Credit Card Ugh
June 17, 2008 4:20 PM   Subscribe

How to get a new credit card with a high limit to transfer a bunch of smaller balances to when your FICO score looks more like your bowling score?

Well, not quite as bad as a bowling score. I have a handful of cards, adding up to about $5000 total in balances, with no single balance more than $1500. I'd like to get a new card to transfer all these balances to, with ideally a lower rate (below 20% would be nice :( ), so I can stop trying to keep track of all these payments dates, simplify my money management a little, set up automatic payments, and forget about it.

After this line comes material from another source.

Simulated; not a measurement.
{"formula": "ZrTiNi2Cu2Al2", "space_group": "P-4m2", "property": "electric field gradients and quadrupole couplings", "method": {"name": "r²SCAN", "program": "our DFT code", "known_error": "In our tests on 74 crystals, 83 quadrupole couplings of various elements lay typically 10% from the measured ones, and within 25% four times in five, though small ones can be far off."}, "notes": ["The gradients are for atoms at rest. Vzz is the tensor's principal value of largest size. A coupling is the size of eQVzz/h, for the isotope's tabulated quadrupole moment Q (Stone, IAEA, INDC(NDS)-0833, 2021). A site's number counts its element's sites in the structure's order.", "The gradient at Ni is less sure than the known error says. In our repeats of gradients over 0.3 × 10²¹ V/m² that passed our other checks, our DFT code's and VASP's sizes differed by over a quarter at 17 of 48 sites of Ni and 12 of 44 of Ir, against 4% of all others."], "caution": "Some of these results are doubtful; see the notes after them.", "structure": {"cell": {"a": 4.252, "c": 6.059}, "sites": [["Zr", "1a", 0, 0, 0], ["Ti", "1c", 0.5, 0.5, 0.5], ["Ni", "2g", 0, 0.5, 0.2662], ["Cu", "2g", 0, 0.5, 0.7305], ["Al", "1b", 0.5, 0.5, 0], ["Al", "1d", 0, 0, 0.5]], "relaxed_in": "r²SCAN", "starting_structure": "a calculated one from the Open Quantum Materials Database"}, "values": {"sites": {"Zr": {"Vzz_1e21_V_per_m2": -1.49, "asymmetry": 0.0, "isotope": "91Zr", "quadrupole_coupling_size_MHz": 6.35, "highest_NQR_line_MHz": 1.9}, "Ti": {"Vzz_1e21_V_per_m2": 1.1, "asymmetry": 0.0, "isotope": "49Ti", "quadrupole_coupling_size_MHz": 6.59, "highest_NQR_line_MHz": 1.41}, "Ni": {"Vzz_1e21_V_per_m2": 0.64, "asymmetry": 0.58, "isotope": "61Ni", "quadrupole_coupling_size_MHz": 2.52, "highest_NQR_line_MHz": 1.33}, "Cu": {"Vzz_1e21_V_per_m2": 0.69, "asymmetry": 0.67, "Vzz_axis": "at right angles to c", "isotope": "63Cu", "quadrupole_coupling_size_MHz": 3.69, "highest_NQR_line_MHz": 1.98}, "Al1": {"Vzz_1e21_V_per_m2": 0.53, "asymmetry": 0.0, "isotope": "27Al", "quadrupole_coupling_size_MHz": 1.87, "highest_NQR_line_MHz": 0.561}, "Al2": {"Vzz_1e21_V_per_m2": -0.28, "asymmetry": 0.0, "isotope": "27Al", "quadrupole_coupling_size_MHz": 0.98, "highest_NQR_line_MHz": 0.294}}}, "ground_state": {"method": "r²SCAN", "program": "our DFT code", "energy_above_hull_meV_per_atom": 20, "magnetic_order": "none"}, "notes_on_the_results": {"notes": ["By Löwdin's projections, Cu's d orbitals hold 9.68 electrons, and dxy + dx²−y² − (dxz + dyz)/2 − dz² is 0.00, with z along the axis of Vzz. These counts move charge from anions to cations, so they compare only between sites with like neighbours, and to about 0.03 electron. A positive imbalance makes Vzz more positive, but uneven p orbitals, which aren't counted, often outweigh it.", "At Zr, Ti, Ni, Al1 and Al2, a coarser mesh of k-points may change the gradient by up to a quarter, or by 0.04 × 10²¹ V/m² where it is small."]}, "run_times": {"this_property": ["Our DFT code, r²SCAN single point with electric field gradients (8 atoms, 3,528 k-points): 27 s on 16 vCPUs (Intel Xeon).", "Our DFT code, r²SCAN single point with electric field gradients (8 atoms, 1,694 k-points): 66 s on 4 vCPUs (Intel Xeon).", "Our DFT code, r²SCAN single point (8 atoms, 768 k-points): 30 s on 4 vCPUs (Intel Xeon).", "Together these used 14 vCPU-minutes."]}}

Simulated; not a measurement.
{"formula": "RaO", "space_group": "Fm-3m", "property": "band gap under pressure", "method": {"name": "r²SCAN, from cells of slightly less and more volume with the shape and atoms relaxed, at 0 K", "program": "dft", "known_error": "In our tests of r²SCAN on nine mostly stiff crystals without moments, the gap's dE/d ln V was on average 1.0 eV from the measured one and its dE/dP 7 meV per GPa, though a soft crystal's error per GPa can be many times that."}, "notes": ["The slopes leave out spin–orbit coupling, which can change them.", "The remaining notes are on the crystal's structure and ground state.", "Nearly all the compounds of Ra from which the hull is built are copies of like elements' compounds, so a missing competing phase is likelier than usual.", "The gap in r²SCAN is typically 20 to 30% too narrow, by our tests.", "With spin–orbit coupling a gap in r²SCAN is usually too narrow, so it needn't be nearer the real one than the gap without."], "values": {"gap_slope_with_pressure_meV_per_GPa": -48.8, "gap_slope_with_log_volume_eV": 3.3, "least_direct_gap_slope_with_log_volume_eV": 3.3, "hydrostatic_bulk_modulus_GPa": 67.5}, "structure": {"cell": {"a": 5.731}, "sites": [["Ra", "4a", 0, 0, 0], ["O", "4b", 0.5, 0.5, 0.5]], "relaxed_in": "r²SCAN", "starting_structure": "a guess, made by putting other elements into another crystal's structure, with its cell estimated from like compounds, by learned potentials and a fit to DFT's volumes"}, "ground_state": {"method": "r²SCAN", "program": "dft", "energy_above_hull_meV_per_atom": 0, "band_gap_eV": 2.24, "band_gap_with_spin_orbit_eV": 2.11, "magnetic_order": "none"}, "notes_on_the_results": {"notes": ["With 2% less and more volume (steps of 0.02 in ln V), and the shape and atoms relaxed, the pressure changes by +1.41 and −1.29 GPa, which is a bulk modulus of 67.5 GPa.", "The r²SCAN gap changes by −68 meV when squeezed and by +64 meV when stretched, so dE/d ln V is 3.30 eV and dE/dP is −48.8 meV per GPa.", "The gap stays direct, so the least direct gap has nearly the same slope."]}, "run_times": {"this_property": ["r²SCAN relaxation in a fixed cell, 3 runs (2 atoms, 9×9×9 k-mesh, 1 step): 5 to 6 s each on 4 vCPUs (Intel Xeon), summing to 17 s.", "r²SCAN single point with band energies, 3 runs (2 atoms, 6×6×6 k-mesh, bands at 34 k-points): 3 to 4 s each on 4 vCPUs (Intel Xeon), summing to 10 s.", "Together these used 1.8 vCPU-minutes."]}}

I've made a few months of late payments on everything due to everything being a little crazy because of my wife's health, so my credit rating has taken a real dive.

Personal experiences, ideas?
posted by cellphone to Work & Money (17 answers total) 8 users marked this as a favorite
Forgot to clarify, I'm looking especially for certain brands of cards that have worked for a similar situation for you, people you know, etc. Or, other similar options to achieve the stated goal.
posted by cellphone at 4:21 PM on June 17, 2008

The best would probably to apply for a line of credit at a bank. It works like a credit card account (that is, you can take out any amount up to the limit, there's a monthly minimum payment but you can pay more than that, etc.) and will have a much lower interest rate than you'll get on a credit card. You could even use this as your main chequing account and have your pay direct deposited, so that all the money you have on hand is reducing your debt (if you have the discipline to not overspend on it).
posted by winston at 4:29 PM on June 17, 2008

Seconding winston, sort of:

I got a debt reduction loan from my credit union. It was NOT a line of credit, it was a close-ended loan. This was hugely important to me getting my credit on track. Why?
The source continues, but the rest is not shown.